The simplest derivation of position operator for momentum space

[cryptist]

Might be simple but I couldn't see. We can easily derive momentum operator for position space by differentiating the plane wave solution. Analogously I want to derive the position operator for momentum space, however I am getting additional minus sign.

By replacing $$k=\frac{p}{\hbar}$$ and $$w=\frac{E}{\hbar}$$ into the plane wave solution, we get
$$\Psi=e^{ipx/\hbar-iEt/\hbar}$$
Then taking the derivative with respect to momentum,
$$\frac{\partial\Psi}{\partial p}=\frac{ix}{\hbar}\Psi$$
Then I get,
$$\hat{x}=-i\hbar \frac{\partial}{\partial p}$$

It has additional minus sign. Where is my mistake and/or how do I derive the position operator for momentum space in the simplest way?

 

[stevendaryl]

Well, you need to think what is the relationship between a function in position-space and in momentum space. This is actually clearest if you use Dirac bra-ket notation, but if you haven't learned that, we can do without.

If you have a wave function \psi(x) in position space, the corresponding function in momentum space is \tilde{\psi}(p). The two are related as follows:

\psi(x) = \frac{1}{\sqrt{2 \pi}} \int e^{i p x} \tilde{\psi}(p) dp
\tilde{\psi}(p) = \frac{1}{\sqrt{2 \pi}}\int e^{-i p x} \psi(x) dx

(I'm leaving out the h-bars for simplicity; I hope you can figure out where they should go. I think every p should be p/\hbar)

So notice that the inverse transform has a minus sign in the exponent. That makes it so that \hat{x} = +i \frac{d}{dp} while \hat{p} = -i \frac{d}{dx}

[edit: changed the conventions to make forward and reverse transforms more symmetric]

 

[stevendaryl]

If you have a wave function \psi(x) in position space, the corresponding function in momentum space is \tilde{\psi}(p). The two are related as follows:

\psi(x) = \frac{1}{2 \pi} \int e^{i p x} \tilde{\psi}(p) dp
\tilde{\psi}(p) = \int e^{-i p x} \psi(x) dx

You can directly verify using these equations that:
-i \frac{d}{dx} \psi(x) = \frac{1}{2 \pi} \int p e^{i p x} \tilde{\psi}(p) dp
+i \frac{d}{dp} \tilde{\psi}(p) = \frac{1}{2 \pi} \int x e^{- i p x} \psi(x) dx

 

[dextercioby]

The quantum mechanical convention is to put a sqrt(2pi) for each part of a Fourier transform, the conventionally direct one from coordinate space to momentum one and the reverse one which is from momentum space to coordinate space.

 

[stevendaryl]

The quantum mechanical convention is to put a sqrt(2pi) for each part of a Fourier transform, the conventionally direct one from coordinate space to momentum one and the reverse one which is from momentum space to coordinate space.

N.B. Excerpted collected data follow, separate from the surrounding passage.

formula, space group, system, method, result
Mo3TiC2N2, "P-3m1, trigonal", "S-for-C substitution, 1 out of 8", DFT-PBEsol, substitution energy -0.10 eV
Au2O3, Fdd2, "neutral O vacancy (2-fold site), 30-atom cell, Au-rich", DFT-r2SCAN, E_form 0.65 eV
SiSn, "Imm2, orthorhombic", -, DFT (LDA), calculated energy separation between the highest filled and lowest empty states 0.000 eV
CrTiCl6, "C2, monoclinic", "two-dimensional crystal, 2-layer", DFT (LDA), maximum atom-resolved spin moment 2.855 μ_B
BiSbSeTe2, "C2/m, monoclinic", -, PBE+D3(BJ), "a 19.84 Å; b 4.242 Å; length of lattice vector c 7.362 Å; density 7.181 g/cm3; average nearest-neighbor distance 3.003 Å; ∠(a, c) of the conventional cell 97.03 °"
ZnCdMg2O4, "R-3m, rhombohedral", -, DFT-PBEsol, E_f -1.97 eV atom⁻¹
CSi3, "R3m, rhombohedral", -, DFT-PBEsol, a 3.306 Å; length of lattice vector c 17.98 Å; density 2.817 g/cm3; average nearest-neighbor distance 2.012 Å; shortest interatomic contact 1.905 Å
Ba2ZrS4, I4/mmm, "(100) surface, 7.4 Å film", HSE06@PBE, EA 2.89 eV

I seem to remember that. I changed it.

 

[atyy]

The quantum mechanical convention is to put a sqrt(2pi) for each part of a Fourier transform, the conventionally direct one from coordinate space to momentum one and the reverse one which is from momentum space to coordinate space.

No one else uses this convention except physicists. That's because physicists love non-rigourous lazy ways of thinking, and are always trying to make their lives easy. :D By having the sqrt(2pi), it's the same forwards and back, and one doesn't have to remember where to put the 2pi.

 

[cryptist]

Well, you need to think what is the relationship between a function in position-space and in momentum space. This is actually clearest if you use Dirac bra-ket notation, but if you haven't learned that, we can do without.

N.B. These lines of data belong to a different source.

We ran TPSSh on CdI2-type HfSe2 (+0.5% uniaxial strain along [0001]) and found that its computed band gap is 1.03 eV. When unstrained HfSe2 (P-3m1) is measured, the band gap is 1.1 eV.

When SrCaBi2O6 (space group R3, rhombohedral) is calculated with r2SCAN+D3(BJ)-ATM, the volume is 15.1 Å³/atom.

When CaO4 (space group P2/m, monoclinic) is calculated with r2SCAN+D3(BJ), the elastic Debye temperature is 410.0 K.

We ran DFT-r2SCAN on HfCoNiSi3 (space group R3m, rhombohedral) (+1% biaxial strain in the (0001) plane, other dimensions held) and found that its lowest optical phonon at the zone centre (negative if imaginary) is 108.5 cm⁻¹.

We ran DFT-HSE06 on ordered GeS0.5Te0.5 (space group R3m, rhombohedral) (at 4 GPa) and found that its computed band gap is 0.58 eV.

We ran DFT-PBEsol on Zr2C (space group Fd-3m, cubic) (on the lattice of Ti2C) and found that its density of states within about 0.4 eV of the Fermi level is 0.615 states/eV per atom.

We ran DFT-HSE06 on NaTbO2 (space group I4_1/amd, tetragonal) (+1% biaxial strain in the (001) plane, other dimensions held) and found that its magnetic moment is 1.50 μB/atom.

We ran DFT-PBEsol on alpha-Co (space group P6_3/mmc, hexagonal) (-2% uniaxial strain along [1-100]) and found that its volume is 10.3 Å³/atom. When unstrained Co (P63/mmc) is measured, the volume is 11.08 Å³/atom (diffraction).

When PtNiCu2 (space group I4/mmm, tetragonal) is calculated with DFT-PBEsol, the bulk modulus is 213 GPa.

We ran LDA+SOC on AuIn2AsTe2 (space group I-4m2) and found that its shear modulus (Hill average) is 17.98 GPa, its Young's modulus (Hill average) is 48.73 GPa, its elastic constant C11 is 81.69 GPa, its elastic constant C12 is 38.40 GPa, its elastic constant C13 is 48.41 GPa and its elastic constant C33 is 71.17 GPa.

When Na2TeI6 (space group P-31m) is calculated with MACE-MPA-0+D3(BJ) (machine-learned potential), the volume is 39.9 Å³/atom.

When SiS2 (space group P3_221, trigonal) (at 1.5 GPa) is calculated with DFT-r2SCAN, the lattice constant a is 5.671 Å, the lattice constant c is 6.753 Å, the density is 2.442 g/cm³, the mean distance to the nearest neighbour is 2.133 Å, the shortest distance from S to its first shell of neighbours is 2.133 Å and the longest distance from S to its first shell of neighbours is 2.137 Å. Experimentally, SiS2 (Ibam) at ambient pressure has a density of 2020 kg/m³, or 2.02 g/cm³ (298 K).

We ran DFT (LDA) on Sn5SiAs6 (space group Cm, monoclinic) (remark: doubtful: it includes the strain energy of another functional's geometry) and found that its formation energy is -0.02 eV/atom.

We ran DFT-HSE06 on Pd3Co2CuIn6 (space group R-3, rhombohedral) and found that its density of states within about 0.4 eV of the Fermi level is 0.374 states/eV per atom.

We ran DD-PBE0 on ZnSiN2 (space group P3m1) and found that its computed smallest direct gap is 2.124 eV.

When GaCl2I (space group P-1, triclinic) (at 0.5 GPa) is calculated with r2SCAN+D3(BJ) (remark: without LO-TO splitting), the highest zone-center phonon is 420 cm-1.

If you have a wave function \psi(x) in position space, the corresponding function in momentum space is \tilde{\psi}(p). The two are related as follows:

\psi(x) = \frac{1}{\sqrt{2 \pi}} \int e^{i p x} \tilde{\psi}(p) dp
\tilde{\psi}(p) = \frac{1}{\sqrt{2 \pi}}\int e^{-i p x} \psi(x) dx

(I'm leaving out the h-bars for simplicity; I hope you can figure out where they should go. I think every p should be p/\hbar)

So notice that the inverse transform has a minus sign in the exponent. That makes it so that \hat{x} = +i \frac{d}{dp} while \hat{p} = -i \frac{d}{dx}

[edit: changed the conventions to make forward and reverse transforms more symmetric]

Thank you for the answer. So, in order to derive position opeator for momentum space, I have to start with the wavefunction in momentum space. Not in position space. That was my mistake as far as I understand.